=== Exercise brief ===
From the entries below, output the line with "LDA (VWN) predicts" and each following line up to and including the line with "GGA-PBEsol gives YGaN2", exactly as written.

[[ Entries shown, beginning ]]

Simulation summary

A neutral La monovacancy (VLa) (site 4 of 5) in La12AgAl3 [P4/mmm] (32-atom cell, from the pure elements) was studied in HSE06 (remark: doubtful: it includes the strain energy of another functional's geometry), where its E_form equals 0.6 eV.

Within SG4, a neutral Sr monovacancy (VSr) in SrNiGe3 [I4mm] (25-atom cell, from the pure elements) (remark: doubtful: it includes the strain energy of another functional's geometry) is found to have an E_form of 3.5 eV.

Computed values

With SG4, we obtain for trigonal ScCsGeBr6 in #149 (remark: doubtful: it includes the strain energy of another functional's geometry) an energy of formation of -1.4 eV/atom.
First-principles data

GGA-PBE gives GeSiO4 [P21] (-2.4% biaxial strain in the (100) plane) an electron band mass of 0.57 m_0.
LDA (VWN) predicts that Ba2MgTeO6 [Fm-3m, cubic] has an electron band mass of 0.34 m_0.
GGA-PBE gives monoclinic gallium sesquisulfide [Cc, monoclinic] an electron band mass of 0.24 m_0.
GGA-PBEsol gives YGaN2 [R3m, rhombohedral] an electron band mass of 0.16 m_0.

Computed values

GGA-PBE run on W2TiVO8 (space group Pmmm), -3% biaxial strain in the (001) plane (remark: doubtful) finished: V/N = 10.3 Å^3/atom
PET-OMat-S (machine-learned potential) run on A15 Mo3Os, (001) biaxial strain, ε_∥ = +2.4%, ε_⊥ = 0 (remark: without LO-TO splitting) finished: highest-frequency Γ mode without LO–TO splitting = 236 1/cm
GGA-PBE run on MgZnO2 (space group P3m1, #156), under uniaxial strain of -1% in the [0001] direction finished: theoretical energy gap = 1.84 eV [experimental value: Mg0.5Zn0.5O (alloy): band gap = 4.5 eV (film, metastable solid solution)]
r²SCAN run on hcp Re finished: density of electronic states g(E) within roughly 0.2 eV on either side of the Fermi level = 0.742 states/eV per atom, arithmetic mean of the Voigt and Reuss shear moduli = 182.4 GPa, polycrystalline Young's modulus (Hill) = 473.4 GPa, elastic modulus C11 = 649.1 GPa, elastic modulus C12 = 294.3 GPa, elastic modulus C13 = 229.3 GPa [experimental value: shear modulus = 180 GPa (polycrystal), Young's modulus = 460.91 GPa (hcp, approximate, worked material), C11 = 617.73 GPa (hcp, single crystal, 298 K, adiabatic), C12 = 275.3 GPa (hexagonal, single crystal, 298 K), C13 = 206 GPa (single crystal, 300 K)]
GGA-PBEsol run on Zn2Cd4SeTe5 (space group Pmm2, #25) finished: m_e* = 0.06 m_e
DFT-LDA run on LaAl4 (space group I4/mmm, #139) finished: density of electronic states g(E) within roughly 0.2 eV on either side of the Fermi level = 0.493 states/eV per atom
PET-OMAD-S (machine-learned potential) run on SiGe (space group P3m1), -1.5% uniaxial strain along [1-100], other dimensions held (remark: without LO-TO splitting) finished: highest-frequency Γ mode without LO–TO splitting = 465 1/cm [experimental value: Si0.5Ge0.5 (diamond-type random alloy, Fd-3m): highest zone-centre phonon = 490 cm⁻¹ (film, 300 K, Raman scattering)]
GGA-PBE run on Sn3Ge2C (space group P3m1, #156) finished: heat of formation = 0.42 eV atom⁻¹
rev-vdW-DF2 run on GaB3N4 (space group Imm2), at 3 GPa (remark: doubtful) finished: orientationally averaged effective hole mass (harmonic average) = 0.754 m_e
DFT-LDA run on rock-salt ScN (space group Fm-3m) finished: isotropic Poisson ratio (VRH) = 0.194, longitudinal acoustic velocity (polycrystalline average) = 10.14 km/s, isotropic aggregate V_S = 6.253 km/s, Θ_D (elastic) = 927.8 K [experimental value: Debye temperature = 721 K]
PET-OMat-S+D3(BJ) (machine-learned potential) run on H12CuSnN2O6 (space group P-1, #2), +3% (100) biaxial strain finished: strain energy = 3.095 meV per atom, mean biaxial stress (tension positive) = 1.926 GPa
GGA-PBE run on LaIrGe3 (space group I4mm, #107), at 4 GPa finished: ΔV/V_0 = -3.524 %
GGA-PBE run on NaFeO2 (space group C2/m, #12) (remark: doubtful: it includes the strain energy of another functional's geometry) finished: heat of formation = -1.39 eV atom⁻¹ [experimental value: NaFeO2 (orthorhombic, Pna21): formation enthalpy = -698.3 kJ/mol (298 K)]
r²SCAN run on WSiGe (space group P3_212, #153), under uniaxial strain of +0.75% in the [0001] direction (remark: doubtful: the gap is so narrow that the bands may be crossed or inverted) finished: theoretical energy gap = 0.05 eV
GGA-PBEsol run on MgCdGe2P4 (space group I-4, #82), (001) biaxial strain, ε_∥ = +2.4%, ε_⊥ = 0 finished: orientationally averaged effective hole mass (harmonic average) = 0.205 m_e, strain energy = 11.70 meV per atom, mean biaxial stress (tension positive) = 3.467 GPa
LAK run on Sb4Se3Te3, ultrathin sheet finished: m_e* = 0.15 m_e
MoCu6 [P-1, no. 2] | r2SCAN | V/N: 12.2 Å³/atom
ZrBe2C2 [P-3m1, no. 164] | r2SCAN | V/N: 9.4 Å³/atom
BiCuTiO4 [Pc, no. 7] | r2SCAN+rVV10 | V/N: 12.8 Å³/atom
MgV6O15 [Cm, no. 8] | r2SCAN | V/N: 12.1 Å³/atom
Mn2AlGe2 [Cmce, no. 64] | r2SCAN | V/N: 14.5 Å³/atom
PtSi2As4 [R-3] | r2SCAN+rVV10 | V/N: 20.9 Å³/atom
Li2BeO2 [Pmma, no. 51] | r2SCAN | V/N: 7.6 Å³/atom
SrAuSnF7 [Cmme, no. 67] | r2SCAN | V/N: 17.2 Å³/atom
NbSbSe4 [Cmc21, no. 36] | r2SCAN+rVV10 | V/N: 24.1 Å³/atom
Ta9B16N25 [P3, no. 143] | r2SCAN | V/N: 7.8 Å³/atom
CoZrRuO6 [P21/c, no. 14] | r2SCAN+U | V/N: 10.5 Å³/atom
perovskite sodium antimonate | r2SCAN | V/N: 11.3 Å³/atom; vs experiment: volume 11.21 Å³/atom (diffraction)
Na3PbS [R-3m, no. 166] | r2SCAN+rVV10 | V/N: 26.1 Å³/atom
TlSr4Hf12TaO32 [R-3, no. 148] | HSE06 | V/N: 12.6 Å³/atom
ScGa2N3 [R3m, no. 160] | r2SCAN | V/N: 11.7 Å³/atom
HfAl3Si [Cmcm, no. 63], without spin polarization | r2SCAN | V/N: 16.4 Å³/atom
* Bi3SbP4S4 in P1: r²SCAN+D3(BJ) mean separation ⟨d⟩ between bismuth and its 2 closest neighbors 2.644 Å
* Bi1 P2 S2 Sb1 in No. 1: r²SCAN+D3(BJ) mean separation ⟨d⟩ between bismuth and its 2 closest neighbors 2.644 Å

Calculations on Ca3Zn2Si4 in C2/m with r²SCAN+D4 yield a density of states within about 0.2 eV of the Fermi level of 0.262 states/eV per atom.
Calculations on Mn3C2 in R-3c with GGA-PBEsol yield a density of states within about 0.2 eV of the Fermi level of 0.693 states/eV per atom, a spin polarisation near the Fermi level of 2.14 % and a largest spin moment on one atom of 1.760 μB.
Calculations on the (100) surface plane of PdSrSi3 in I4mm (film thickness 6.4 Å) with r²SCAN+SOC (remark: doubtful) yield a density of states within about 0.2 eV of the Fermi level of 0.398 states/eV per atom.
Calculations on a free-standing 2D crystal of stage-2 LiC12 (2 monolayers) with r²SCAN+D3(BJ) yield a density of states within about 0.2 eV of the Fermi level of 0.130 states/eV per atom.
Calculations on ZnRu4Ti5 in P4/mmm with GGA-PBEsol yield a density of states within about 0.2 eV of the Fermi level of 0.285 states/eV per atom, a shear modulus (Hill average) of 102.7 GPa, a Young's modulus (Hill average) of 263.7 GPa, an elastic constant C11 of 387.0 GPa, an elastic constant C12 of 117.9 GPa and an elastic constant C13 of 131.3 GPa.
Calculations on a (11-20)-oriented film of Mo2C (thickness ~10 Å, Cr replacing the outermost Mo atoms) with r²SCAN yield a density of states within about 0.2 eV of the Fermi level of 0.632 states/eV per atom, a spin polarisation near the Fermi level of 12.23 % and a largest spin moment on one atom of 2.845 μB.
Calculations on the (001) surface plane of WMg3N3 in Cmcm (film thickness 11.1 Å) with r²SCAN+D3(BJ)-ATM+SOC yield a density of states within about 0.2 eV of the Fermi level of 0.184 states/eV per atom.
Calculations on the (110) surface of TiVZn4 in P4/mmm (9.6 Å film) with WC (remark: doubtful) yield a density of states within about 0.2 eV of the Fermi level of 0.577 states/eV per atom, a spin polarisation near the Fermi level of -4.59 % and a largest spin moment on one atom of 1.753 μB.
At the HSE06 hybrid DFT level, Ag₂ZnSiTe₄ [I-4, No. 82] shows a calculated band gap of 1.56 eV.

According to HSE06 hybrid DFT, ordered Ge₀.₂₅Si₀.₇₅ [C2/m, No. 12] has a calculated band gap of 1.07 eV.

Experimentally, TeO3 (R-3c) has a band gap of 3.25 eV (VF3-type rhombohedral (phase I, beta-TeO3), powder). According to SCAN, beta-TeO₃ has a calculated band gap of 1.88 eV.

According to HSE06 hybrid DFT, CdAl₄As₄S [R3m, No. 160] (-0.75% biaxial strain parallel to (0001)) has a calculated band gap of 2.26 eV.

According to HSE06 hybrid DFT, ZrGeO₄ [I4₁/amd, No. 141] (-0.5% biaxial strain parallel to (001)) has a calculated band gap of 6.32 eV.

At the HSE06 hybrid DFT level, Au₃Ag₃Sn₂ [P-6m2, No. 187] (keeping the Ni₃Ag₃Sn₂ lattice) shows a calculated band gap of 0.00 eV.

At the HSE06 hybrid DFT level, PtNiAl₂ [P4/mmm, No. 123] shows a calculated band gap of 0.00 eV.

At the HISS level, MnZnCl₂ [C2/m, No. 12] (keeping the MnHgCl₂ lattice) shows a calculated band gap of 1.78 eV.

According to DFT-LDA, Ba2Al2O5 [C2/m] has a calculated band gap of 3.60 eV.

At the BEEF-vdW level, Ta₂Nb₅ [R-3m, No. 166] shows a calculated band gap of 0.00 eV.

According to HSE06 hybrid DFT, NiPdZn₅ [P4/mmm, No. 123] has a calculated band gap of 0.00 eV.

Experimentally, Fe (Im-3m) has a band gap of 0 eV (a metal, no gap). According to vdW-DF2, epsilon-Fe has a calculated band gap of 0.00 eV.

At the revTPSS level, Ir₂Si₃ [P-3m1, No. 164] shows a calculated band gap of 0.00 eV.

According to HSE06 hybrid DFT, AgAlSO5 [C2/c] has a calculated band gap of 4.43 eV.

At the LMBJ level, Mg2ScTaO6 [R3] (+1.5% biaxial strain in the (0001) plane, other dimensions held) shows a calculated band gap of 5.75 eV.

According to HSE06 hybrid DFT, Be3ZnSeTe3 [Pm] (-1% biaxial strain in the (100) plane) has a calculated band gap of 2.22 eV.

According to RS-DDH, Sr₂GeO₄ [I4/mmm, No. 139] has a calculated band gap of 5.46 eV.

In the lab, unstrained MgTiO3 (geikielite, R-3) shows a band gap of 3.7 eV. At the GLLB-SC level, ilmenite-type MgTiO₃ (-4.5% strain along the [0001] axis, no transverse cell relaxation) shows a calculated band gap of 5.82 eV.

At the LAK level, SnCd₃SSe₃ [R3m, No. 160] (under 1.5 GPa) shows a calculated band gap of 0.00 eV.

At the HSE06 hybrid DFT level, BaAu2Ga2 [I4/mmm] (+2.25% uniaxial strain along [001]) shows a calculated band gap of 0.00 eV.

At the HSE06 hybrid DFT level, ScCo4Zn [F-43m] (+1.5% uniaxial strain along [111]) shows a calculated band gap of 0.00 eV.

At the HISS level, TiReSeTe3 [P3m1] shows a calculated band gap of 0.00 eV.

At the r2SCAN0 level, RbNa₂AgO₂ [Pnnm, No. 58] shows a calculated band gap of 4.08 eV.

At the DFT (PBEsol) level, IrNi₅ [Cmmm, No. 65] (-1.5% biaxial strain parallel to (010)) shows a calculated band gap of 0.00 eV.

DFT results

At the PBE0-D3(BJ)/SMD//B3LYP-D4 level, Si(NH2)3–NHBH2 + H3O⁺(aq) (Si–N acid hydrolysis, SiBN cluster model) (3 further explicit waters, etchant at 1 mol/L, an alternative to the lowest path found, associative path) (remark: this method missed its lab check; ωB97M-V's Si-N barriers are far below those from measured etch rates) shows a Gibbs free energy barrier at 25 °C (largest rise from the reactants or any preceding minimum) of 121.2 kJ/mol.
According to r2SCAN-D4/SMD//B3LYP-D4, aqueous-phase Si–C bond cleavage by H2O in a Si(OH)F2-CH3 cluster model of low-k organosilicate glass (3 further explicit waters, in pure water, associative path) (remark: this method missed its lab check) has a Gibbs free energy barrier at 25 °C (largest rise from the reactants or any preceding minimum) of 145.6 kJ/mol and a base-10 logarithm of the per-bond Eyring rate (s⁻¹) in neat water at 25 °C of -12.7.
According to ωB97M-V/SMD//B3LYP-D4, the wet-etch step in which aqueous F⁻ breaks the Si-Ge bond of the SiGe cluster model SiH2(OH)-Ge(SiH3)3 (3 further explicit waters, etchant at 1 mol/L, an alternative to the lowest path found, direct path with no adduct) (remark: this method missed its lab check; ωB97M-V's barriers for Ge and SiGe are far above those from measured etch rates) has a Gibbs free energy barrier at 25 °C (largest rise from the reactants or any preceding minimum) of 76.3 kJ/mol.
According to ωB97M-V/SMD//B3LYP-D4, Si–N bond scission by water in the aqueous phase for silicon oxynitride modeled as the Si(OSiH3)3-NHSiH3 cluster (3 further explicit waters, in pure water, an alternative to the lowest path found, associative path) (remark: this method missed its lab check; ωB97M-V's Si-N barriers are far below those from measured etch rates) has a Gibbs free energy barrier at 25 °C (largest rise from the reactants or any preceding minimum) of 88.2 kJ/mol.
r2SCAN+U shifted to the HSE06 gap predicts that NiCo₃O₈ in #12 has a refractive index extrapolated to infinite wavelength of 2.82, a high-frequency dielectric constant of 7.95, a RI at 589 nm of 3.16, a long-wavelength birefringence of 0.064, an optical anisotropy Δn (589 nm) of 0.051 and a direct-transition absorption onset at α = 1 × 10⁴ cm⁻¹ of 2.66 eV.

DFT (r2SCAN) gives Pd₃InO₆ in #65 a L* of 69, a CIELAB a* of -2, a color parameter b* of 3 and a chroma (C*ab) of 3.

hybrid DFT (HSE06) predicts that PbSc3(BO3)4 in R32 has a largest absolute integrated magnetization in any Pb atomic sphere of 0.17 Bohr magnetons.

DFT (r2SCAN) predicts that Y₇S₈ in #225 has a DOS(EF) of 0.32 per eV per atom.

DFT (r2SCAN) gives BaCu₆Al₁₂ in #166 a mean atomic volume of 17.2 Å3/atom.

r2SCAN+rVV10 predicts that Cs2Cu2PdBr6 in C2/m has a ΔE(VB1–VB2) of 0.02 eV.

DFT (r2SCAN) predicts that Pt₅SnGe in #123 has an ε″ (interband, 3 eV) of 15 and an ε″ (interband, 5 eV) of 7.1.

DFT (r2SCAN) predicts that K₂CdAu₄S₄ in #72 has a S 3p electron count per atom (filled states) of 4.9 and an occupied S 3p band centre relative to the VBM of -2.82 eV.

r2SCAN+rVV10 gives Fr₂AgI₅ in #69 an average Bader volume per Fr atom of 45.2 Å3, an average Bader volume per Ag atom of 28.9 Å3 and an average Bader volume per I atom of 51.4 Å3.

DFT (r2SCAN) predicts that SrPdO₃ in #63 has a shear modulus G of 77.2 GPa, a modulus of elasticity of 198 GPa, a Poisson ratio of 0.28, a calculated density of 6.56 g/cm³, a bulk modulus (K) of 151 GPa and a universal anisotropy factor AU of 0.45.

DFT (r2SCAN) gives CePdAl in #189 a spectral extent of optical hyperbolicity of 0.00 eV and a mean ε2 over 800–2500 nm (interband only, no Drude term) of 39.

r2SCAN+rVV10 predicts that Ge2IF3 in C2221 has an electron effective mass along the c axis of 0.59 mₑ, an electron effective mass along a of 0.70 mₑ and an electron effective mass along the b axis of 4.6 mₑ.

Q: What does HSE06 hybrid DFT give for half-Heusler HfIrSb?
A: The computed band gap is 1.64 eV.

Task: estimate the r2SCAN meta-GGA result for CsCdP7 in P321, #150.
Answer: computed band gap 2.27 eV

Q: What does GGA-PBE give for RhTaO4 in I41md, #109?
A: The computed band gap is 0.96 eV.

Q: What does r2SCAN meta-GGA give for Li2Yb3ZnSn3 in P-6m2, #187?
A: The computed band gap is 0.00 eV.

[[ Entries shown, end ]]

=== Answer to this exercise ===
LDA (VWN) predicts that Ba2MgTeO6 [Fm-3m, cubic] has an electron band mass of 0.34 m_0.
GGA-PBE gives monoclinic gallium sesquisulfide [Cc, monoclinic] an electron band mass of 0.24 m_0.
GGA-PBEsol gives YGaN2 [R3m, rhombohedral] an electron band mass of 0.16 m_0.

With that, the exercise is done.